An agreement has not yet been reached between national and local authorities in Peru since I reported on the mining disputes there last December. While Newmont Mining Corporation stands by previous agreements with the government regarding the extraction of 11.6 million ounces of gold in Conga, the popular efforts against this and other mining mega-projects also stand resilient. The last meeting took place after a 10-day march that ended in Lima on February 10. This time, instead of solely objecting to the mining project, the protesters broadened their message to also ending the threat against their access to water.
According with Hugo Cableses, a former vice minister of strategic development in Peru, the mining projects in Conga will guarantee the disappearance of four lagoons that feed three rivers running to the Pacific coast and supplying around 210 villages—home to as many as 42,000 people—as well as the Amazon River Basin. While the environmental damage is already becoming evident, Newmont has offered to build four artificial pools that would replace the natural water sources, as they did in Yanacocha, where they replaced a natural lagoon with four tubes that provide people with two hours of dirty water a day.
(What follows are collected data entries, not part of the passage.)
According to PBEsol, SrAl2 (space group P4/nmm) has an e-ph resistivity at 300 K (I ∥ ab) of 35.09 μΩ cm, a 300 K lattice-scattering resistivity along c of 183.6 μΩ cm, a dimensionless electron–phonon coupling λel-ph of 0.383 and an electronic mean free path at T = 300 K of 9.369 nm.

At the PBEsol level, CoCu2In (space group P4/mmm) shows a basal-plane ρλ of 13.09 10⁻¹⁶ Ω m², a ρλ product along [001] of 26.18 10⁻¹⁶ Ω m², a Poisson's ratio from the Hill-averaged bulk and shear moduli of 0.312, a longitudinal sound speed in the polycrystalline material of 5.081 km/s, a shear sound speed (polycrystalline) of 2.656 km/s and a θD from elastic constants of 376.1 K.

According to GW (G₀W₀@r²SCAN), ZnAlAsSe (space group R3m) (-1.5% biaxial strain in the (0001) plane, other dimensions held) has a calculated bandgap energy of 2.80 eV.

At the LDA level, La2Ni3Sn (space group P-6m2) shows a calculated bandgap energy of 0.00 eV.

At the WC level, Rb2KInBr4 (space group P2/m) shows a V/N of 37.8 A^3/atom.

According to r²SCAN, ordered Ga0.4Al0.6N (space group R3m) has a wavenumber of the lowest-lying optical phonon at the Brillouin zone centre (negative if imaginary) of 109.8 cm⁻¹, an isotropic average of the lattice thermal conductivity tensor at 300 K of 120.2 W/(m·K), a 300 K lattice thermal conductivity (LTC) transverse to the c axis of 151.1 W/(m·K) and an isotopically pure lattice thermal conductivity κ_pure at 300 K, averaged over x, y and z of 129.5 W/(m·K).

According to MACE-MPA-0 (machine-learned potential), YPt5As (space group P4/mmm) has a bulk elastic modulus of 182 GPa.

According to PBEsol, Cu2CdSiSeSTe2 (space group P1) has a direction-averaged hole mass mh (harmonic mean) of 0.176 m0, a Voigt–Reuss–Hill shear modulus of 25.07 GPa, an E_VRH of 66.66 GPa, a highest Γ-point phonon frequency of the simulation cell of 437.6 cm⁻¹, a Cu2CdSiS2Te2–Cu2CdSiSe2Te2 mixing energy (C2 endmembers as reference) of 0.289 meV/atom and a Poisson's ratio from the Hill-averaged bulk and shear moduli of 0.330.

At the HSE06 level, ZrW3Ge2 (space group I4mm) shows a calculated bandgap energy of 0.00 eV.

At the optB88-vdW level, Cs2Rb2AuBr3 (space group Cmmm) (remark: doubtful: it includes the strain energy of another functional's geometry) shows a heat of formation of -1.64 eV/atom.

At the EAM (force field) level, TaWMo2 (space group C2/m) shows a V/N of 16.2 A^3/atom.

According to TPSS, ordered AlAs0.25Sb0.75 (space group P-4m2) (uniaxial strain ∥ [100]: +1%) has a V/N of 28.3 A^3/atom.

At the LDA level, ordered Hf0.25Zr0.75N (space group Pmmm) shows a density of states N(E) averaged over approximately EF ± 0.2 eV of 0.309 states/eV per atom.

At the LDA level, PbHgBr2I2 (space group C2/m) shows a heat of formation of -0.89 eV/atom.

According to r²SCAN, Y2ZnAl6 (space group C2/m) has a heat of formation of -0.42 eV/atom.

According to PBEsol+D3(BJ), Na2CdI4 (space group Cmmm) has a wavenumber of the lowest-lying optical phonon at the Brillouin zone centre (negative if imaginary) of 36.13 cm⁻¹, an average electronic part of the relative permittivity of 4.263 and a long-wavelength index of refraction (isotropic average) of 2.065.

At the PET-MAD-S 1.6 (machine-learned potential) level, NaBiTe2 (space group R-3m) shows a V/N of 33.1 A^3/atom.

At the r²SCAN level, SrAgP (space group P63/mmc) shows a wavenumber of the lowest-lying optical phonon at the Brillouin zone centre (negative if imaginary) of 76.96 cm⁻¹, an isotropic average of the lattice thermal conductivity tensor at 300 K of 3.861 W/(m·K), a 300 K lattice thermal conductivity (LTC) transverse to the c axis of 4.129 W/(m·K), a lattice contribution to the c-axis thermal conductivity at 300 K of 3.325 W/(m·K) and an isotopically pure lattice thermal conductivity κ_pure at 300 K, averaged over x, y and z of 3.896 W/(m·K).

At the PBEsol+D3 level, Ga4AsSb3 (space group I-42m) (remark: doubtful: the gap is so narrow that the bands may be crossed or inverted) shows a calculated min. direct gap of 0.097 eV. Experiment gives GaAs0.25Sb0.75 (alloy, F-43m) a band gap of 0.68 eV (polycrystal, 300 K, optical).

According to MACE-MPA-0 (machine-learned potential), SrMg2Zn2 (space group C2/m) (remark: without LO-TO splitting) has a highest Γ-point phonon frequency of 214 cm⁻¹.

According to r²SCAN+D3(BJ), orthorhombic ZnSiN2 has a low-frequency dielectric constant of 9.2.

According to PBEsol, TaPd2Ni (space group P4/mmm) has a bulk elastic modulus of 233 GPa.

At the PET-OMAD-S (machine-learned potential) level, CaGe (space group Cmcm) (remark: without LO-TO splitting) shows a highest Γ-point phonon frequency of 218 cm⁻¹.

At the PBEsol level, cubic Rb2GeF6 (space group Fm-3m) (remark: without LO-TO splitting) shows a highest Γ-point phonon frequency of 599 cm⁻¹.

According to r²SCAN, MnCoRhSn (space group Pmmm) (remark: doubtful: it relaxed to a cell whose proportions differ from the given one's by over 8%) has a V/N of 14.6 A^3/atom.

At the HSE06 level, RhAsSe (space group P213) shows a calculated bandgap energy of 1.52 eV.

According to PBEsol, Fr2NbOF5 (space group I4mm) (-4.5% uniaxial strain along [100], other dimensions held) has an elastic strain energy of 3.301 meV/atom and a tension-positive uniaxial stress of -1.109 GPa.

At the PBEsol level, NiAlSb (space group F-43m) shows an elastic modulus C44 of 49.62 GPa, a Poisson's ratio from the Hill-averaged bulk and shear moduli of 0.315, a longitudinal sound speed in the polycrystalline material of 5.153 km/s, a shear sound speed (polycrystalline) of 2.679 km/s and a θD from elastic constants of 346.1 K.

At the PBEsol level, ordered PbSe0.75Te0.25 (space group Cmmm) shows a heat of formation of -0.49 eV/atom.

At the r²SCAN level, Y2CuAgSn (space group Amm2) shows a density of states N(E) averaged over approximately EF ± 0.2 eV of 0.676 states/eV per atom.

According to r²SCAN, Pd3AgCu2 (space group P4/mmm) has an e-ph resistivity at 300 K (I ∥ ab) of 3.140 μΩ cm, a 300 K lattice-scattering resistivity along c of 4.720 μΩ cm, a dimensionless electron–phonon coupling λel-ph of 0.121 and an electronic mean free path at T = 300 K of 44.21 nm.

According to vdW-DF-cx, ScSe (space group P63mc) has a density of states N(E) averaged over approximately EF ± 0.2 eV of 1.740 states/eV per atom, a mean Fermi velocity ⟨vF⟩ of 1.369 10⁵ m/s and a relative energy vs. the P63/mmc polymorph of 533.7 meV/atom.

The popular movement has still not succeeded, then, in making public needs and demands felt in the political sphere. Even after ensuring the resignation of 11 ministers and the presence of an international expert witnessing the project, the project will go on. The movement must demonstrate that the Peruvian economy doesn’t need to rely on exploitative mining. It must also show that, without water, whole regions and populations will lose their agricultural potential and food security, both within Peru’s borders and beyond them.